Our research group has published open dataset for acoustic scene classification research, TUT Acoustic Scenes 2017. The dataset consists of recordings from various acoustic scenes, all having distinct recording locations. For each recording location, 3-5 minute long audio recording was captured. The original recordings were then split into segments with a length of 10 seconds. Dataset is released in two parts, development dataset and evaluation dataset, and these can be downloaded from Zenodo.
The dataset was collected in Finland between 06/2015 - 01/2017, and the collection has received funding from the European Research Council.
Acoustic scenes in the dataset (15):
- Bus - traveling by bus in the city (vehicle)
- Cafe / Restaurant - small cafe/restaurant (indoor)
- Car - driving or traveling as a passenger, in the city (vehicle)
- City center (outdoor)
- Forest path (outdoor)
- Grocery store - medium size grocery store (indoor)
- Home (indoor)
- Lakeside beach (outdoor)
- Library (indoor)
- Metro station (indoor)
- Office - multiple persons, typical work day (indoor)

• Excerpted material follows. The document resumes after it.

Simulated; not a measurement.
{"formula": "La2MnAlS6", "space_group": "P2_1/c", "property": "magnetic ordering temperature, exchange couplings and magnons", "method": {"name": "r²SCAN fit to collinear orders' energies, with a classical Monte Carlo", "program": "The DFT code and UppASD 6.0.2", "known_error": "On insulators in our tests, it came within a quarter of the measured ordering temperature for 8 of 17, and was mostly too high."}, "notes": ["These values belong to the calculated collinear order, which may well not be the real one, and another order would have others.", "The couplings are from the energies of collinear orders, with the relaxed crystal held. 15 runs were made, in cells of up to 40 atoms. The k-meshes have 24 to 48 points.", "The model leaves out anisotropy, which can hold a collinear order against a small gain.", "The Curie–Weiss temperature is much rougher than an ordering temperature, and can have the wrong sign where couplings compete.", "A coupling's neighbours are the number of such pairs that an atom of its first site has, on average.", "With the same couplings, quantum spins S would have mean-field and Curie–Weiss temperatures (S + 1)/S times as large as these classical ones.", "For Cr, Mn, Fe and Ni, r²SCAN's couplings are about 1.2 to 2.2 times too strong (judging by Alaei et al., arXiv:2504.15764). Classical spins order too low, which partly hides that in the temperature.", "The remaining notes are on the crystal's structure and ground state.", "r²SCAN can choose the wrong magnetic order, or give one to a crystal that really has none."], "caution": "Some of these results are doubtful; see the notes after them.", "structure": {"cell": {"a": 6.356, "b": 7.217, "c": 11.149, "beta": 124.33}, "sites": [["La", "4e", 0.2878, 0.1052, 0.7508], ["Mn", "2a", 0, 0, 0], ["Al", "2d", 0.5, 0, 0.5], ["S", "4e", 0.1478, 0.009, 0.2477], ["S", "4e", 0.2437, 0.6711, 0.0461], ["S", "4e", 0.3554, 0.1803, 0.0462]], "relaxed_in": "r²SCAN", "starting_structure": "a calculated one from the Alexandria database"}, "values": {"neel_temperature_K": null, "mean_field_temperature_K": null, "curie_weiss_temperature_K": -9.8, "model_keeps_the_order": false, "magnon_bandwidth_meV": null, "mean_spins_with_what_they_induce_μB": {"Mn": 4.0}, "chief_couplings": [{"pair": "Mn–Mn", "distance_Å": 6.36, "neighbours": 2, "spins": "parallel", "J_meV": -0.33}, {"pair": "Mn–Mn", "distance_Å": 6.64, "neighbours": 4, "spins": "half opposed", "J_meV": 0.45}, {"pair": "Mn–Mn", "distance_Å": 6.67, "neighbours": 4, "spins": "half opposed", "J_meV": 0.61}, {"pair": "Mn–Mn", "distance_Å": 7.22, "neighbours": 2, "spins": "opposed", "J_meV": -2.75}, {"pair": "Mn–Mn", "distance_Å": 9.21, "neighbours": 2, "spins": "opposed", "J_meV": -0.3}]}, "ground_state": {"method": "r²SCAN", "program": "dft", "energy_above_hull_meV_per_atom": 52, "magnetic_order": "antiferromagnetic"}, "notes_on_the_results": {"notes": ["They are fitted to E = −Σ J e·e over pairs of unit vectors, so a positive J favours parallel spins. There are 5 couplings, out to 9.2 Å, which take in those of longer bonds. The fit misses the energies by 0.21 meV per spin, where those energies span 8.8 meV per spin. So large a misfit could hide weak couplings that matter, so the results are rough.", "All of one atom's couplings add up to: Mn +5.45 meV. In such a sum each counts as positive where it favours this order. In the model, parallel spins lie 4.0 meV per spin above this order, with the structure held.", "Cooled in UppASD, the model ends in a spiral or canted state, 0.66 meV per spin below this order. That gain is 19.4% of the cooled state's energy. In that state the Mn–Mn pairs at 6.36 Å that are parallel in this order have a mean cosine of −1.00, and the Mn–Mn pairs at 6.67 Å that are opposed in this order have a mean cosine of 0.00.", "In a classical Monte Carlo (UppASD) the cooled state orders at 13 K, against 26 K in mean field. Since that state isn't the collinear order that was calculated, neither of its temperatures is given as a value. In one direction the order has next to no stiffness, so the Monte Carlo's figure depends much on the shape of the sample that was simulated, and isn't given as a value.", "The remaining notes are on the crystal's structure and ground state.", "Without a U, the gap in r²SCAN of a compound with moments on an open d shell can be several times too narrow."]}, "run_times": {"this_property": ["r²SCAN single point, 15 runs (spin-polarised): from 12 s (20 atoms, 48 k-points) to 32 s (40 atoms, 24 k-points) on 16 vCPUs (AMD EPYC), summing to 5.4 min.", "UppASD, classical Heisenberg Monte Carlo temperature scan with the model's ground state (4 spins and 28 couplings per cell, supercells of some thousands of spins): 42 s on 16 vCPUs (AMD EPYC).", "Together these used 98 vCPU-minutes."]}}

- Residential area (outdoor)
- Train (traveling, vehicle)
- Tram (traveling, vehicle)
- Urban park (outdoor)
Recording and annotation procedure
For all acoustic scenes, the recordings were captured each in a different location: different streets, different parks, different homes. Recordings were made using a Soundman OKM II Klassik/studio A3, electret binaural microphone and a Roland Edirol R-09 wave recorder using 44.1 kHz sampling rate and 24 bit resolution. The microphones are specifically made to look like headphones, being worn in the ears. As an effect of this, the recorded audio is very similar to the sound that reaches the human auditory system of the person wearing the equipment.
Postprocessing of the recorded data involves aspects related to privacy of recorded individuals. For audio material recorded in private places, written consent was obtained from all people involved. Material recorded in public places does not require such consent, but was screened for content, and privacy infringing segments were eliminated.